Every certificate or opinion with respect to compliance with a
condition or covenant provided for in this Indenture (except for the Officer's
Certificate required by Section 6.06) shall include:
(1) a statement that each individual signing such certificate or
opinion has read such covenant or condition and the definitions herein
relating thereto;
(2) a brief statement as to the nature and scope of the
examination or investigation upon which the statements or opinions
contained in such certificate or opinion are based;
(3) a statement that, in the opinion of each such individual, he
has made such examination or investigation as is necessary to enable
him to express an informed opinion as to whether or not such covenant
or condition has been complied with; and
(4) a statement as to whether, in the opinion of each such
individual, such condition or covenant has been complied with.
SECTION 1.03. Form of Documents Delivered to Trustee.
--------------------------------------
In any case where several matters are required to be certified
by, or covered by an opinion of, any specified Person, it is not necessary that
all such matters be certified by, or covered by the opinion of, only one such
Person, or that they be so certified or covered by only one document, but one
such Person may certify or give an opinion with respect to some matters and one
or more other such Persons as to other matters, and any such Person may certify
or give an opinion as to such matters in one or several documents.
Any certificate or opinion of an officer of the Company may be
based, insofar as it relates to legal matters, upon a certificate or opinion of,
or representations by, counsel, unless such officer knows, or in the exercise of
reasonable care should know, that the certificate or opinion or representations
with respect to the matters upon which his certificate or opinion is based are
erroneous. Any such certificate or Opinion of Counsel may be based, insofar as
it relates to factual matters, upon a certificate or opinion of, or
representations by, an officer or officers of the Company stating that the
information with respect to such factual matters is in the possession of the
Company, unless such counsel knows, or in the exercise of reasonable care should
know, that the certificate or opinion or representations with respect to such
matters are erroneous.
11
Where any Person is required to make, give or execute two or more
applications, requests, consents, certificates, statements, opinions or other
instruments under this Indenture, they may, but need not, be consolidated and
form one instrument.
SECTION 1.04. Acts of Securityholders.
-----------------------
(a) Any request, demand, authorization, direction, notice,
consent, waiver or other action provided or permitted by this Indenture to be
given or taken by Securityholders may be embodied in and evidenced by one or
more instruments of substantially similar tenor signed by such Securityholders
in person or by agent duly appointed in writing; and, except as herein otherwise
expressly provided, such action shall become effective when such instrument or
instruments are delivered to the Trustee, and, where it is hereby expressly
required, to the Company.

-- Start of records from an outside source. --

DFT results

Crystal & Space group & System & Functional & Remark & Result & measured \\
\hline
ZnMgO$_2$ & I$\bar{4}$2d & - & DD-r²SCANH with spin-orbit coupling & - & DD-r²SCANH direct–fundamental gap difference E$_g$,dir − E$_g$ 0.00 eV & - \\
PbNaF$_3$ & Pnma & - & r2SCAN meta-GGA & - & cell volume per atom 15.0 Å³/atom & - \\
orthorhombic ZnGeN2 & Pna21 & - & G0W0 from r²SCAN, before the exciton & - & calculated QP gap E$_g$ (G₀W₀, no e–h interaction) 3.45 eV & - \\
Ag$_2$Sr$_5$O$_8$ (001) & Immm & - & r2SCAN meta-GGA & - & surface energy σ 0.73 J/m2 & - \\
TiCa$_2$O$_4$ & P4$_1$22 & - & r²SCANh & - & ε$_s$ 16.5 & - \\
CsBaBi2 & P4/mmm & - & r2SCAN meta-GGA & - & ρ 6.26 g/cm³; decomposition energy (negative if stable) 22 meV atom⁻¹; cohesion energy 2.61 eV atom⁻¹; density of states at the Fermi energy 0.46 per eV per atom & - \\
CaCoSi2 & P21/m & - & isotropic Eliashberg theory in r²SCAN & - & T$_c$ obtained from the isotropic Eliashberg equations with the r²SCAN functional 0.0 K & - \\
GaMgNd & P$\bar{6}$2m & - & r2SCAN meta-GGA & - & visible light transmittance of a film 10 nm thick 19 %; −ε$_1$/ε$_2$ at 633 nm 0.091; reflectance at 633 nm 60 %; 633 nm reflectivity contrast between light polarizations 2 points & - \\
GaZnAu & F$\bar{4}$3m & - & G0W0 from r²SCAN & - & excited-electron lifetime at 2 eV from one-shot GW 9.4 fs; mean free path for inelastic scattering of 2 eV electrons at the G0W0 level 10.4 nm; mean free path for inelastic scattering of 5 eV electrons at the G0W0 level 3.18 nm; quasihole lifetime at 2 eV from one-shot GW 7.1 fs; inelastic mean free path (IMFP) of 2 eV holes from G₀W₀ 8.3 nm & - \\
ScBi$_3$Se$_6$ & P2$_1$/m & - & strained cells' stresses (r²SCAN+rVV10) & - & longitudinal modulus used as AMSET input 55 GPa & - \\
NiCu$_2$O$_3$ & Pmmn & - & r²SCAN+U & - & maximum on-site magnetic moment 1.65 μB; J$_s$ 0.00 T; energy by which FM order is favored over the best competing order -107 meV per magnetic atom & - \\
Rh$_6$SrSi$_4$ (10$\bar{1}$0) & P$\bar{6}$m2 & - & r2SCAN meta-GGA & - & surface energy σ 1.90 J/m2 & - \\
AlCuEr$_2$ & P4/mmm & - & r2SCAN meta-GGA & - & ρ 8.31 g/cm³; decomposition energy (negative if stable) 31 meV atom⁻¹; density of states at the Fermi energy 0.61 per eV per atom & - \\
LiY3Te4 & R-3m & - & r²SCAN+rVV10 & - & elastic shear modulus 24 GPa; E 61 GPa & - \\
InZnAsTe & R3m & - & Boltzmann equation in r²SCAN & - & fractional contribution of intermode tunnelling to κ$_{ph}$ at T = 300 K from the phonon Boltzmann equation in r2SCAN 0.53 %; max/min LTC anisotropy at 300 K (DFT-r2SCAN + BTE) 1.25; 300 K lattice thermal conductivity (LTC) in the lowest-κ direction from r2SCAN Boltzmann transport calculations 10.14 W/mK; mean fractional phonon linewidth at T = 300 K from r²SCAN Boltzmann transport calculations 1.53 %; average lattice thermal conductivity at 300 K (r2SCAN) 11.8 W/mK & - \\
Y3Cu3Sb4 & I-43d & - & HSE06 hybrid DFT & - & lattice contribution to the a-axis thermal conductivity at 300 K (HSE06 + BTE) 2.54 W/mK; lattice contribution to the thermal conductivity along b at 300 K (Boltzmann transport, HSE06 hybrid functional) 2.54 W/mK; κ$_L$,c (300 K, BTE, HSE06) 2.54 W/mK; HSE06 BTE mean free path Λ$_{50}$ at 50% thermal conductivity accumulation at 300 K 26.5 nm; direction-averaged LTC in the isotopically pure limit at 300 K (phonon BTE at the HSE06 level) 2.56 W/mK; four-phonon scattering rate normalized to the total rate for heat-carrying phonons at 300 K (BTE at the HSE06 level) 5.5 % & thermal conductivity = 3.8 W/(m K) (300 K, less the electrons' part) \\
trigonal lithium niobate (11$\bar{2}$0) & - & - & r2SCAN meta-GGA & - & surface energy σ 1.19 J/m2 & - \\
cadmium metagermanate (CdGeO$_3$) & C2/c & - & DD-r²SCANH with spin-orbit coupling & - & DD-r²SCANH direct–fundamental gap difference E$_g$,dir − E$_g$ 0.17 eV & - \\
CdHgCa$_2$Se$_4$ & I$\bar{4}$2m & - & r²SCAN+rVV10 & - & cell volume per atom 31.7 Å³/atom & - \\
CsPO2N2H4 & P43212 & - & an optimally tuned hybrid (PBE-based, with a spin-orbit correction) & - & calculated smallest vertical gap minus fundamental gap at the optimally tuned hybrid level 0.00 eV & - \\
Nd3Te4 & I4/mmm & - & r2SCAN meta-GGA & - & cell volume per atom 36.1 Å³/atom & Nd3Te4 (I-43d): volume = 29.95 Å³/atom (diffraction) \\
inverse spinel nickel ferrite & Imma & start: r²SCAN & spin-polarised G0W0 from r²SCAN & - & E(lowest empty d) − E$_{CBM}$ (G0W0, r2SCAN starting point) 0.00 eV & - \\
NpNd$_6$O$_{12}$ & R$\bar{3}$ & - & r2SCAN meta-GGA & 4f moments left out; the magnetic order is undecided & maximum on-site magnetic moment 1.04 μB; J$_s$ 0.04 T; energy by which FM order is favored over the best competing order 0.0 meV per magnetic atom & - \\
iron cobaltite (Co$_2$FeO$_4$) & Imma & (110) surface plane & r2SCAN meta-GGA & - & ionization potential (IP) 4.60 eV & - \\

Simulation summary

crystal & space group & system & method & remark & result \\
\hline
gas-phase reaction MoH2Cp2 + cyclo[OSiH2OSiH2OSiH2OSiH2] → MoH(OSiH2OSiH2OSiH2OSiH3)Cp2 & - & second reactant: a molecular model of a siloxane ring of four Si; surface modeled: silica & ωB97X-D3(BJ) & - & interatomic distance of the former Mo–H bond in the product 4.06 Å; residual Mo···H Mayer bond order in the product after cleavage of that bond 0.00; r(Mo–O) for the bond formed in the product 2.08 Å; MBO of the newly formed Mo–O bond in the product 0.58; r(Si–H) for the bond formed in the product 1.49 Å; MBO of the newly formed Si–H bond in the product 0.94 \\
layered hexagonal (held flat) GaN with Ca on 4.17% of the cation sites and Ta on 2.08% of the cation sites & - & stress-free, one quasi-random Ga45Ca2TaN48 cell & r2SCAN+rVV10 & - & mean atomic charge of Ga from Bader analysis 1.70 e; mean atomic charge of Ca from Bader analysis 1.42 e; mean atomic charge of Ta from Bader analysis 2.56 e; mean atomic charge of N from Bader analysis -1.70 e \\
the reaction CH3* → CH2* + H* on N/Ti-terminated TiN(100) & - & - & rev-vdW-DF2 & not checked against measurements & reaction energy for separately adsorbed reactants and products 1.52 eV \\
the fourth intermediate in the aqueous cleavage of the Si-N bond of Si(NH2)2F-NHSiH3 (a cluster model of silicon nitride) by H3PO4 & - & 1 further explicit water, etchant at 1 mol/L, associative path; at this point: adduct & B3LYP-D4/C-PCM & - & internuclear distance of the scissile Si–N bond to the leaving group 1.825 Å \\
MeOH adsorbed on W(110), with half a layer of O in threefold hollows (2×1) & - & molecular adsorption, coverage 0.88 nm⁻² & r2SCAN+rVV10 & - & shortest bond length between an O atom of the adsorbate and an W atom of the surface 2.26 Å; largest change in C-O bond length on adsorption 0.023 Å; largest change in O-H bond length on adsorption 0.015 Å; largest change in C-H bond length on adsorption -0.005 Å \\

Such instrument or instruments (and the action
embodied therein and evidenced thereby) are herein sometimes referred to as the
"Act" of the Securityholders signing such instrument or instruments. Proof of
---
execution of any such instrument or of a writing appointing any such agent shall
be sufficient for any purpose of this Indenture and (subject to Section 9.01)
conclusive in favor of the Trustee and the Company, if made in the manner
provided in this Section.
Without limiting the generality of this Section 1.04, unless
otherwise provided in or pursuant to this Indenture, a Holder, including a
Depository or its nominee that is a Holder of a Global Security, may make, give
or take, by a proxy, or proxies, duly appointed in writing, any request, demand,
authorization, direction, notice, consent, waiver or other action provided in or
pursuant to this Indenture to be made, given or taken by Holders, and a
Depository or its nominee that is a Holder of a Global Security may provide its
proxy or proxies to the beneficial owners of interests in any such Global
Security through such Depository's standing instructions and customary
practices.
(b) The fact and date of the execution by any Person of any such
instrument or writing may be proved by the affidavit of a witness of such
execution or by a certificate of a notary public or other officer authorized by
law to take acknowledgments of deeds, certifying that the individual signing
such instrument or writing acknowledged to him the execution thereof. Where such
execution is by a Person acting in a capacity other than such Person's
individual capacity, such certificate or affidavit shall also constitute
sufficient proof of the authority of the Person executing the same. The fact and
date of the execution of any such instrument or writing, or the authority of the
Person executing the same, may also be proved in any other manner which the
Trustee deems sufficient.
(c) The ownership of Securities shall be proved by the Security
Register.
(d) Any request, demand, authorization, direction, notice,
consent, waiver or other action by the Holder of any Security shall bind every
future Holder of the same Security and the Holder of every Security issued upon
the registration of transfer thereof or in exchange therefor or in lieu thereof,
in respect of anything done, omitted or suffered to be done by the Trustee or
the Company in reliance thereon, whether or not notation of such action is made
upon such Security.
12
(e) The Company may set any day as a record date for the purpose
of determining the Holders of Outstanding Securities entitled to give or take
any request, demand, authorization, direction, notice, consent, waiver or other
action, provided or permitted by this Indenture to be given or taken by Holders
of Securities. With regard to any record date set pursuant to this paragraph,
the Holders of Outstanding Securities on such record date (or their duly
appointed agents), and only such Persons, shall be entitled to give or take the
relevant action, whether or not such Holders remain Holders after such record
date. With regard to any action that may be given or taken hereunder only by
Holders of a requisite Principal Amount of Outstanding Securities (or their duly
appointed agents) and for which a record date is set pursuant to this paragraph,
the Company may, at its option, set an expiration date after which no such
action purported to be given or taken by any Holder shall be effective hereunder
unless given or taken on or prior to such expiration date by Holders of the
requisite Principal Amount of Outstanding Securities on such record date (or
their duly appointed agents). On or prior to any expiration date set pursuant to
this paragraph, the Company may, on one or more occasions at its option, extend
such date to any later date. Notwithstanding the foregoing, the Company shall
not set a record date for, and the provisions of this paragraph shall not apply
with respect to, any action to be given or taken by Holders pursuant to Section
8.01, 8.02 or 8.12.
Without limiting the foregoing, a Holder entitled hereunder to
give or take any action hereunder with regard to any particular Security may do
so with regard to all or any part of the Principal Amount of such Security or by
one or more duly appointed agents each of which may do so pursuant to such
appointment with regard to all or any part of such Principal Amount.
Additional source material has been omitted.